MOSCOW (Nov. 26)
Russian Jewish groups are taking advantage of a new law to obtain government funding for communal activities.
As a result of legislation passed by the Russian Parliament in May, minority groups across the country have won the right to form bodies known as local autonomies.
The two Jewish autonomies formed here last week will deal with community-based programs such as starting a Jewish day school or a folk-dance group.
The groups, formed under the auspices of the Va’ad and of the Russian Jewish Congress, will be eligible for municipal funding.
Most of Moscow’s 59 Jewish organizations sent representatives to one or the other of the two new groupings.
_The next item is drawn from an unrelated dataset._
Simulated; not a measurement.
{"formula": "Ag3InGa2Se6", "space_group": "I-4", "property": "surface energy and band edges", "of": {"face": "(1 0 5)", "terminations": ["Se, with Ga at 0.14 Å, Se at 0.28 Å and InSe at 0.50 Å beneath it as cut", "Ag, with Se at 0.11 Å beneath it as cut"]}, "method": {"name": "r²SCAN+rVV10 on a slab, with HSE06 for the band edges that are marked so", "program": "dft", "known_error": "In our tests on ten faces, ionisation energies were on average 0.4 eV off in HSE06 and 0.8 in r²SCAN, and up to 1.1 and 1.7 too low (MgO), and seven faces' affinities 0.3 and 0.4 eV off on average, and up to 0.9 and 1.2; the surface energy is untested."}, "notes": ["The cut breaks 5.1 Ag–Se (2.62 to 2.65 Å), 2.9 Ga–Se (2.41 to 2.42 Å) and 0.7 In–Se (2.59 Å) bonds per nm², for the two new faces together.", "The slab's two sides differ, so its energy and stress are their means, and any pair of numbers is in the order of the terminations.", "The slab is bare and stoichiometric. A learned potential (PET-OMat) chose its cut and starting positions, from which r²SCAN+rVV10 relaxed it, with its middle held. A reconstruction may have been missed.", "The remaining notes are on the crystal's structure and ground state.", "r²SCAN+rVV10 puts Cu's and Ag's filled d levels too high, so such a compound's gap is typically 0.6 to 1.1 eV too narrow, and can close."], "caution": "Some of these results are doubtful; see the notes after them.", "structure": {"cell": {"a": 6.027, "c": 33.686}, "sites": [["Ag", "2a", 0, 0, 0], ["Ag", "2c", 0, 0.5, 0.25], ["Ag", "4e", 0, 0, 0.3364], ["Ag", "4f", 0, 0.5, 0.5798], ["In", "4e", 0, 0, 0.166], ["Ga", "2b", 0, 0, 0.5], ["Ga", "2d", 0, 0.5, 0.75], ["Ga", "4f", 0, 0.5, 0.0804], ["Se", "8g", 0.2189, 0.2512, 0.46], ["Se", "8g", 0.229, 0.2606, 0.1204], ["Se", "8g", 0.2341, 0.2666, 0.7904]], "relaxed_in": "r²SCAN+rVV10", "starting_structure": "a calculated one from the Materials Project", "slab": {"atoms": 120, "thickness_A": 22.5, "surface_cell": {"a": 6.03, "b": 22.8, "gamma": 97.6}}}, "values": {"mean_surface_energy_J_per_m2": 0.5, "ionisation_energy_eV": [5.67, 5.61], "electron_affinity_eV": [4.99, 4.93], "ionisation_energy_hse06_eV": [6.02, 5.95], "electron_affinity_hse06_eV": [4.75, 4.69], "mean_tensile_surface_stress_averaged_over_directions_N_per_m": 0.3, "outer_atoms_move_out_from_slab_middle_A": [{"Se": -0.2}, {"Ag": -0.84}]}, "ground_state": {"method": "r²SCAN+rVV10", "program": "dft", "energy_above_hull_meV_per_atom": 1, "magnetic_order": "none"}, "notes_on_the_results": {"notes": ["Relaxing moves Ag atoms by up to 1.3 Å, so the values are of a face that has rearranged, and may no longer end as it was cut.", "Another cut of this face gives 0.5 J/m², as the mean of its two sides."]}, "run_times": {"this_property": ["The learned potential PET-OMat, first guess at the structure, which DFT may not use (24 atoms): 14 s on 4 vCPUs (AMD EPYC).", "The learned potential PET-OMat, screening and relaxations of candidate slabs, 4 runs: from 55 s (at most 128 atoms, 1 face) to 6.1 min (at most 128 atoms, 12 faces) on 16 vCPUs, summing to 12 min.", "r²SCAN+rVV10 single point, 18 runs (cell with vacuum): from 24 s (48 atoms, 3 k-points) to 11 min (120 atoms, 10 k-points) on 16 vCPUs, summing to 74 min.", "r²SCAN+rVV10 single point, 4 runs: from 1.8 min (24 atoms, 64 k-points) to 6.2 min (48 atoms, 10 k-points, cell with vacuum) on 4 vCPUs, summing to 15 min.", "r²SCAN+rVV10 single point (48 atoms, 10 k-points, cell with vacuum): 5 s on one H100 GPU.", "r²SCAN+rVV10 relaxation in a fixed cell (48 atoms, 8 k-points, cell with vacuum, 5 steps): 90 s on 16 vCPUs (AMD EPYC).", "r²SCAN+rVV10 relaxation in a fixed cell (48 atoms, 8 k-points, cell with vacuum, 5 steps): 6 s on one H100 GPU.", "r²SCAN+rVV10 relaxation in a fixed cell, 8 runs (cell with vacuum): from 3.3 min (72 atoms, 6 k-points, 6 steps) to 14 min (120 atoms, 6 k-points, 6 steps) on 16 vCPUs (Intel Xeon), summing to 59 min.", "r²SCAN+rVV10 single point with band energies, 6 runs: from 38 s (24 atoms, 49 k-points, bands at 1 k-point) to 21 min (120 atoms, 8 k-points, bands at 17 k-points, cell with vacuum) on 16 vCPUs (Intel Xeon), summing to 60 min.", "r²SCAN+rVV10 single point with band energies (24 atoms, 25 k-points, bands at 1 k-point): 45 s on 4 vCPUs (Intel Xeon).", "HSE06 single point (24 atoms, 25 k-points): 70 s on 32 vCPUs (Intel Xeon).", "HSE06 single point, 5 runs (cell with vacuum): from 4.0 min (72 atoms, 2 k-points) to 12 min (72 atoms, 3 k-points) on 16 vCPUs (Intel Xeon), summing to 32 min.", "Together these used 65 vCPU-hours and 11 s of an H100.", "These runs were for 5 cuts of its faces together."]}}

Va’ad, the Jewish Confederation of Russia, was formed in 1989 as the first umbrella organization to represent Jewish interests. During the last two years, however, it has lost much of its influence among local communities.
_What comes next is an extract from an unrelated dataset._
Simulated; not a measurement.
{"formula": "NiPdF6", "space_group": "R-3", "property": "a calculation that gave no result", "of": {"calculation": "a search for hops corrected by DFT", "settings": {"ion": "F", "by": "interstitial", "charge": 0, "directions": 3}}, "method": {"name": "a search for hops corrected by DFT, for the crystal as relaxed in r²SCAN+U (U = 2.4 eV on Ni)", "program": "UPET 0.3.1, and the DFT code"}, "notes": ["The remaining notes are on the crystal's structure and ground state.", "In our tests on five chlorides and bromides, the gap in r²SCAN with a U was up to 1.5 eV too narrow. We have tested no fluoride, whose gap may be several eV too narrow.", "r²SCAN+U can choose the wrong magnetic order, or give one to a crystal that really has none."], "structure": {"cell": {"a": 4.897, "c": 13.543}, "sites": [["Ni", "3a", 0, 0, 0], ["Pd", "3b", 0, 0, 0.5], ["F", "18f", -0.0077, 0.3449, 0.751]], "relaxed_in": "r²SCAN+U (U = 2.4 eV on Ni)", "starting_structure": "a calculated one from the Materials Cloud three-dimensional crystals database, as copied in the data set Massive Atomic Diversity"}, "ground_state": {"method": "r²SCAN+U", "program": "dft", "energy_above_hull_meV_per_atom": 0, "magnetic_order": "ferromagnetic"}, "notes_on_the_results": {"notes": ["No barrier is given for interstitial F in a neutral cell in all three directions, since DFT moves the atoms at the two ends of one hop by over a third of its length in all, so one end may have slid into the other. The search ran in the learned potential PET-OMat, in a supercell of 64 atoms that repeats every 9.8 Å, with the crystal's lattice held. The supercell is neutral, but its interstitial may pass charge to the crystal's bands, and a real one may be charged. As the potential relaxes it in this supercell, without DFT, the interstitial can rest in several forms. Form A is a pair of F atoms 1.87 Å apart that share one F site. Form B, which is 0.03 eV higher, is a pair of F atoms 1.88 Å apart that share one F site. Form C, which is 0.10 eV higher, is a pair of F atoms 1.91 Å apart that share one F site. Form D, which is 0.14 eV higher, is at (0.16, 0.04, 0.26), with 1 Ni at 2.39 Å, 2 Pd at 2.78 to 3.18 Å, 2 F at 1.92 to 2.00 Å and 4 more F at 2.43 to 2.65 Å. In r²SCAN+U, form D is the lowest, and form C is as low, form B is 0.08 eV higher and form A is 0.09 eV higher. Energies are counted from the interstitial's lowest form, and the potential's values, in the same supercell, are in brackets. Those values, all of the potential's other figures below and the lengths of the hops come from structures that the potential relaxed and DFT didn't. The potential's figures are counted from its own lowest form, which it puts 0.14 eV below the one that is lowest in r²SCAN+U. The interstitial's hops calculated in r²SCAN+U are one from form B to form B, in which 3 atoms move together, by 0.99, 0.85 and 0.85 Å, with its saddle at 0.09 eV (0.09); one from form A to form A, in which 3 atoms move together, by 1.54, 0.84 and 0.84 Å, at 0.13 eV (0.17); one from form D to form D, of 1.19 Å in the ab plane, at 0.14 eV (0.30); one from form C to form B, in which 3 atoms move together, by 1.53, 0.95 and 0.85 Å, at 0.17 eV (0.28); one from form D to form B, in which 2 atoms move together, by 1.56 and 0.85 Å, at 0.17 eV (0.28); one from form C to form A, of 0.98 Å, at 0.19 eV (0.11); one from form D to form B, in which 2 atoms move together, by 1.51 and 0.85 Å, at 0.19 eV (0.28); one from form B to form B, in which 3 atoms move together, by 2.00, 0.85 and 0.85 Å, at 0.35 eV (0.27). For the saddle at 0.14 eV, DFT's energy is that of a structure which the potential relaxed and DFT didn't. The potential's own energies, on structures that it relaxed and DFT didn't, give 0.28 eV in this supercell. Taken as they stand, DFT's give a path in all three directions at 0.19 eV. That figure fails a check, so it may be far off, and doesn't count as a value. For such a defect a potential can be much farther from DFT than for a simple ion in a salt. In the supercell the potential has 0.27 eV for the saddle that limits its own easiest path, and on the same structures, with no atom moved, a second potential, MACE-MPA-0, has 0.14 eV."]}, "run_times": {"this_calculation": ["The learned potential PET-OMat, relaxations and nudged elastic bands for an interstitial's hops, then single points of the smaller cell in MACE-MPA-0 (65 atoms, at least 23 paths, minima and saddles relaxed again with 257 atoms): 66 min on 16 vCPUs (AMD EPYC).", "The learned potential PET-OMat, finite-difference Hessian to precondition DFT's steps, 12 runs (65 atoms): 40 to 51 s each on 4 vCPUs (AMD EPYC), summing to 9.3 min.", "r²SCAN+U single point, 29 runs (65 atoms, 1 k-point, spin-polarised): 38 to 61 s each on 4 vCPUs (AMD EPYC), summing to 23 min.", "Together these used 20 vCPU-hours."]}}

The RJC, created earlier this year by some of Russia’s most prominent Jewish bankers and businessmen, has recently started building its own nationwide structure.
The two groups have traditionally avoided joint activities, both on the local and on the federal level.
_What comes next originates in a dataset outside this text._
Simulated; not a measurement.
{"formula": "Ga2Te5", "space_group": "I4/m", "property": "core-level shift in X-ray photoemission", "of": {"line": "Te 3d", "reference": "NiTe₂, in space group 164"}, "method": {"name": "r²SCAN without spin–orbit coupling, with a core electron taken out of one atom in a supercell of 28 atoms, and the valence electrons relaxed (ΔSCF). Our own script subtracts the reference crystal's result", "program": "VASP 6.6.1, with our DFT code and pydefect 0.10.1 for a charged supercell's images", "known_error": "In our tests on 31 lines of mostly covalent crystals with a gap and no oxygen or halogen, it missed the measured shifts by 0.3 eV on average, usually too high, and by about 0.9 in diamond, AlN and ZnS, while in ionic oxides most shifts were about 1 eV too high."}, "notes": ["The hole leaves the supercell charged. The screening part includes a correction of +0.17 eV for its periodic images, with the electrons' permittivity of 10.1 to 14.6 that our DFT code gives in r²SCAN.", "Counted from the valence band's top, as the known error's measurements of such crystals are too, a shift tells as much of that top as of the atom's charge. Counted from the Fermi level, as most spectra are, the line would lie higher by up to that top's real distance from the conduction band. The top is r²SCAN's, whose error differs between kinds of state, so a small shift between two crystals with unlike tops may be the functional's.", "If the valence band's top is mainly of the p states of Te, spin–orbit coupling would raise it, and the shift with it, by tenths of an eV.", "The sites of Te are numbered as the structure lists them, and a value without a site is the mean over its atoms.", "A positive shift is a higher binding energy than the reference's. The initial-state part is from the level's depth in the ground state, and the screening part is positive where the hole is screened less well than in the reference. Satellites, vibrations and surfaces are left out.", "The level's depth is from the crystal's own cell, and the screening part from two runs of the supercell with the same settings, with the hole and without. There the hole's atom is a species of its own, and the others may have softer PAW files.", "The reference was calculated at its measured structure.", "The remaining notes are on the crystal's structure and ground state.", "Without spin–orbit coupling, a narrow gap in r²SCAN+rVV10 of a compound of Sb, Te, Hg or Tl can be too wide as well as too narrow."], "caution": "The crystal's structure or ground state is in some doubt; see the notes after the results.", "values": {"binding_energy_from_the_valence_band_top_eV": 572.3, "binding_energy_shift_eV": -0.32, "initial_state_part_eV": -0.93, "screening_part_eV": 0.61, "binding_energy_from_the_valence_band_top_by_site_eV": {"Te1": 572.74, "Te2": 572.19}, "binding_energy_shift_by_site_eV": {"Te1": 0.12, "Te2": -0.43}, "initial_state_part_by_site_eV": {"Te1": -0.54, "Te2": -1.03}, "screening_part_by_site_eV": {"Te1": 0.66, "Te2": 0.6}, "counted_from": "the valence band's top", "reference_counted_from": "the Fermi level"}, "structure": {"cell": {"a": 8.004, "c": 6.862}, "sites": [["Ga", "4d", 0, 0.5, 0.25], ["Te", "2a", 0, 0, 0], ["Te", "8h", 0.1855, 0.3303, 0]], "relaxed_in": "r²SCAN+rVV10", "starting_structure": "a calculated one from the Materials Project"}, "ground_state": {"method": "r²SCAN+rVV10", "program": "our DFT code", "energy_above_hull_meV_per_atom": 0, "magnetic_order": "none"}, "notes_on_the_results": {"notes": ["The remaining notes are on the crystal's structure and ground state.", "Only estimates put some other structures of this formula higher, so one may still be lower. They rest on stored DFT results in our DFT code's r²SCAN, shifted by a fit to the scale of our DFT code's r²SCAN+rVV10. Only the shift depends on structures that a learned potential relaxed."]}, "run_times": {"this_property": ["Our DFT code, r²SCAN DFPT permittivity and Born charges with their ground state (7 atoms, 96 k-points, 7×7×7 k-mesh for the density and further k-points of its own for the field's response): 39 s on 16 vCPUs (AMD EPYC).", "pydefect, image-charge correction: 1 s on 4 vCPUs (AMD EPYC).", "Its runs, timed or not, include those on its reference."]}}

Nonetheless, leaders of Va’ad and the RJC said they believed that their two autonomies in Moscow, along with other as yet to be created regional autonomies in other parts of Russia, will eventually merge into one nationwide organization.
RJC executive vice president Alexander Osovtsov expressed confidence that one day “we will have one federal Jewish autonomy.” The federal autonomy would be involved in national Jewish projects, like preparing school textbooks, starting newspapers or television stations, and organizing art festivals.
The legislation passed in May not only grants state recognition to Jews and other minority groups to preserve their traditions, culture and languages.
The law also “obliges the authorities to financially support various programs” serving minorities’ cultural needs, said Andrei Pozdnyakov, a deputy in the Ministry of Nationalities.
Jewish leaders would not estimate how much financial assistance they might receive from government sources.
Mikhail Chlenov, Va’ad’s president, said that “it would be a significant help” if the government allocated $500,000 for various Jewish programs.
More important than the funding that might be provided under the new law, Chlenov believed, was the fact that it granted official recognition to the Russian Jewish autonomies.
Osovtsov agreed, saying, “We shouldn’t overrate the financial aspect of the law.”
More important, Jewish officials say, the state recognition granted by the law could encourage the building of a Jewish communal structure.